The Dubai Metro taking a test run past Dubai Marina yesterday, a week before its opening on September 9. Stephen Lock / The National

There will be no train drivers on the Dubai Metro, and the advantages of this extend well beyond the saving of wages.

When computers instead of people are controlling trains, they are able to run more closely together, increasing use of the network by as much as 30 per cent, experts say. But the trains will be monitored continuously by control-room staff and an override system can halt them in the event of an emergency.


 

Robert Herritty, transportation market director in the industry and public sector business division of Alcatel-Lucent, the France-based company supplying the communications system that sends information between the trains and the central control system, said drivers were simply less efficient.

"With a driver, you need a certain headway," he said. "They have to see the red lights and the green lights and leave enough distance for safe braking. That's a human function.


 

"If you make [the trains] driverless, they move closer together because they react in real time to each other. When one slows down, the other slows down automatically."

On London's Underground, he said, some lines were being converted to driverless operations, increasing efficiency by 20 to 30 per cent.

Mr Herritty ruled out the option of keeping drivers and instead building long stations and long trains.


 

"You can do that for mainline operations, but you cannot do that as trains move round a city like Dubai. You have to have frequency."

While driverless trains may seem like a novelty, they have a track record across the globe. One of the most successful metro systems, according to Mr Herritty, is east London's Docklands Light Railway, which has no drivers.

Serco, the company that operates the Docklands railway, will also operate the Dubai Metro. The system is designed at "Nasa levels of safety", according to Mr Herritty, thanks to a sophisticated test methodology.


 

A failure is expected, he said, in just one second per 1,000 years. Similar communications technology supplied by Alcatel-Lucent is used on metro systems in Paris, Shanghai and Berlin, and by Network Rail in the UK.

If there is a power failure, the trains will stop automatically – just as trains in any railway do – and because they are automatically kept apart by more than the safe braking distance, they will not hit one another before coming to a halt.


 

"There are vacuum brakes," Mr Herritty said. "You have to have energy to power the braking system to keep the brakes off.
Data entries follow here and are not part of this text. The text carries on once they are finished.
Computed values

When Si3Ge5 [P-43m] is calculated with WC (remark: doubtful: it includes the strain energy of another functional's geometry), the mixing energy relative to Si and Ge in the Fd-3m structure is 15.51 meV atom⁻¹. When ordered Si0.875Ge0.125 [P-43m] is calculated with GGA-PBE (remark: doubtful: it includes the strain energy of another functional's geometry), the mixing energy relative to Si and Ge in the Fd-3m structure is 7.042 meV atom⁻¹. When zinc-blende Si0.5Ge0.5 is calculated with GGA-PBE, the mixing energy relative to Si and Ge in the Fd-3m structure is 26.30 meV atom⁻¹.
| Formula | Case | Functional | Remark | Result |
|---|---|---|---|---|
| freestanding HfO2 membrane with (011) faces and 8 cation layers, derived from the polar oIII polymorph (Pca2_1) | polar c axis, F⁻ adsorption on the positive face and H⁺ adsorption on the negative face, 1 of each per 37 Å² surface cell | one-shot HSE06 on r²SCAN+rVV10 orbitals and geometries | not checked against measurements; sensitive to the arrangement of H; the k-mesh can miss a band edge | ionization energy at the positive polar face 8.97 eV; ionization energy (IE) at the face with negative polarization charge 6.41 eV; EA of the positively polarized surface 3.79 eV; EA (negative polar face) 1.23 eV; calculated Eg (counting any surface states) 5.18 eV |
| freestanding Hf0.5Zr0.5O2 membrane with (100) faces and 6 cation layers, derived from the centrosymmetric Pbcn polymorph | bare slab with cations ordered in alternating Hf and Zr planes, Miller indices for a 4.9 × 5.7 × 5.2 Å cell | one-shot HSE06 on r²SCAN+rVV10 orbitals and geometries | not checked against measurements; the k-mesh can miss a band edge | E_vac − E_VBM averaged over both surfaces 8.35 eV; average electron affinity (EA) of the top and bottom surfaces 2.69 eV; calculated Eg (counting any surface states) 5.66 eV |
| free-standing (111) slab of monoclinic (P21/c) ZrO2 with 5 cation layers | 1 × 3 O removed and 1 × 2 N added per 49 Å² of each surface | one-shot HSE06 on r²SCAN+rVV10 orbitals and geometries | this method missed its lab check; the k-mesh can miss a band edge | ionisation potential from the bulk valence band maximum averaged over the two faces 7.32 eV |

At the moment the power fails, the brakes are automatically applied."

The manual override allows the central control room to stop a train in the event of a breakdown on another part of the network.
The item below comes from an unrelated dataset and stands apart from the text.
Calculated properties

[PBEsol] Pb3GeSi3C5 in P3m1, #156, neutral Si vacancy defect (Vac_Si) (site 3 of 3), 36-atom supercell (remark: doubtful: the moment doesn't fit the electron count, so bands are partly filled on this k-mesh): total magnetization of the cell = 0.500 μ_B, maximum site-projected spin moment = 0.026 μ_B
[r²SCAN+rVV10] hexagonal WO3 in P6/mmm, neutral W vacancy, 24-atom cell (remark: doubtful: the moment doesn't fit the electron count, so bands are partly filled on this k-mesh): total magnetization of the cell = 2.806 μ_B, maximum site-projected spin moment = 0.390 μ_B
[LDA] Ga2CS in R3m, #160, neutral Ga vacancy defect (Vac_Ga) (4-fold site), 28-atom supercell (remark: doubtful: the moment doesn't fit the electron count, so bands are partly filled on this k-mesh): total magnetization of the cell = 0.778 μ_B, maximum site-projected spin moment = 0.213 μ_B
[PBE] GaAlP2 in Cm, #8, substitutional Ni on the Al site (Ni_Al) (site 1 of 2), +0.8% (001) biaxial strain ({311} of the parent cubic lattice), 12.5% Ni-doped (remark: doubtful: the moment doesn't fit the electron count, so bands are partly filled on this k-mesh): total magnetization of the cell = 2.006 μ_B, maximum site-projected spin moment = 0.852 μ_B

"There are people watching what's happening on the system all the time," Mr Herritty said.


 

There is a radio system between the train and the ground, which houses a fibre-optic network supplied by Alcatel-Lucent that runs across the network. The system has multiple pathways so that if one cable were cut, it would still work.
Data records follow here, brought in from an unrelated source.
First-principles data

* PtAgAu (space group C2/m): DFT (r2SCAN) resistivity × MFP, worst axis 13.6 ×10⁻¹⁶ Ω m²
* monazite praseodymium phosphate: DFT (r2SCAN) EFG Vzz (P) -1.02 ×10²¹ V/m², quadrupole asymmetry parameter for phosphorus 0.54
* intermetallic VMoPt2 (space group Cmmm): DFT (r2SCAN) electronic density of states at the Fermi level N(EF) 0.77 per eV per atom
* Ag6SbF12 (space group R-3): DFT (r2SCAN) volume per atom 15.8 A^3/atom
* Gd6NiTe2 (gadolinium nickel telluride) (space group P-62m): r²SCAN+rVV10 Ni local moment -0.08 μB, Te local moment -0.06 μB
* SnB2S4 (space group Cccm): DFT (r2SCAN) mh* along c 0.46 mₑ, hole effective mass along the a axis 0.51 mₑ, hole effective mass along the b axis 3.2 mₑ
* ZnAu2SnTe4 (zinc gold tin telluride) (space group I-42m): r²SCAN+rVV10 nearest-neighbour Zn–Te distance 2.66 angstrom, nearest-neighbour Au–Te distance 2.71 angstrom, nearest-neighbour Sn–Te distance 2.82 angstrom
* BaCdSbF (space group P4/nmm): r²SCAN+rVV10 electron DOS effective mass 0.35 mₑ, conduction-band effective DOS at 300 K 5.3e+18 per cm³, energy offset of the second conduction band from the first 1.16 eV, mh* 0.47 mₑ, mh* (DOS) 2.4 mₑ, 300 K effective density of valence-band states NV 9.3e+19 per cm³
* CsBeAuS2 (space group Cmme): r²SCAN+rVV10 shifted to the HSE06 gap calculated absorption onset energy minus bandgap 0.02 eV, energy at which direct absorption first reaches 10 per micrometre 2.32 eV, maximum theoretical PV efficiency for a 0.5-micrometer-thick absorber (direct absorption only) 21.7 %
* BaZnSbF7 (space group P21/c): DFT (r2SCAN) CBM effective mass 4.70 mₑ
* Fr2ZnGe (francium zinc germanide) (space group Cmcm): DFT (r2SCAN) distance to the convex hull 0.0 meV atom⁻¹, D_calc 5.94 g/cm^3, formation energy with SOC -0.141 eV/atom
* CeGaSe2 (cerium gallium selenide) (space group P21/m): r²SCAN shifted to the HSE06 gap principal refractive index at 589 nm (axis inclined 8° to c) 3.13, n(589 nm) nearly ⊥ bc 3.23, refractive index n along [010] at λ = 589 nm 3.45
* intermetallic PdPtZnAl (space group F-43m): DFT (r2SCAN) plasma frequency 8.09 eV, root-mean-square Fermi velocity 10.1 ×10⁵ m/s, ρλ 7.79 ×10⁻¹⁶ Ω m²
* intermetallic CrIr4CuGa2 (space group P4/mmm): DFT (r2SCAN) single-crystal elastic constant C11 424 GPa, single-crystal elastic constant C12 129 GPa, single-crystal elastic constant C13 214 GPa, single-crystal elastic constant C33 335 GPa, single-crystal elastic constant C44 147 GPa, single-crystal elastic constant C66 64.9 GPa
* NaTlIn2Br4 (space group P2/m): r²SCAN+rVV10 6s-projected electron count per Tl site in the occupied bands 1.9, mean energy of the filled thallium 6s states measured from the valence band edge -4.70 eV, 6p-projected electron count per Tl site in the occupied bands 0.9, 5s-projected electron count per In site in the occupied bands 1.9, mean energy of the filled indium 5s states measured from the valence band edge -3.29 eV, 5p-projected electron count per In site in the occupied bands 0.8
* BaMg2F8 (barium magnesium fluoride) (space group C2/m): hybrid DFT (HSE06) calculated Eg 3.95 eV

"It's not just data for signalling," he said. "It's data for maintenance, for example, so that if the air-conditioning system needs maintenance, the workshop knows in advance which spares to have.


 

"By the time the vehicle arrives in the evening, they're ready to work on the train from midnight to 4am when the trains are not running."

Similarly, the communications system transmits information about the train's location for the on-board information displays as well as for the video surveillance system and public address system.

It sounds very complex and it is. Indeed, Mr Herritty acknowledges that bringing together all the various elements of Dubai Metro – from the communications to the signalling to the rolling stock to the CCTV, to name but four – has been one of the major challenges, especially as many manufacturers are involved.


 

"Therein lies the secret and the test," he said. "It's difficult to integrate systems that have hundreds of interfaces."

But he said travellers could rest assured that the Dubai system, while up-to-date, was not pushing the boundaries. It is tried-and-tested.

"It's not cutting edge, it's not obsolete," he said. "Dubai has a world-class system that can be added to and expanded. It's been very well engineered."


 

The signalling system for the Metro is being supplied by Thales Rail Signalling Solutions, and it will be configured so the minimum gap between trains is 90 seconds.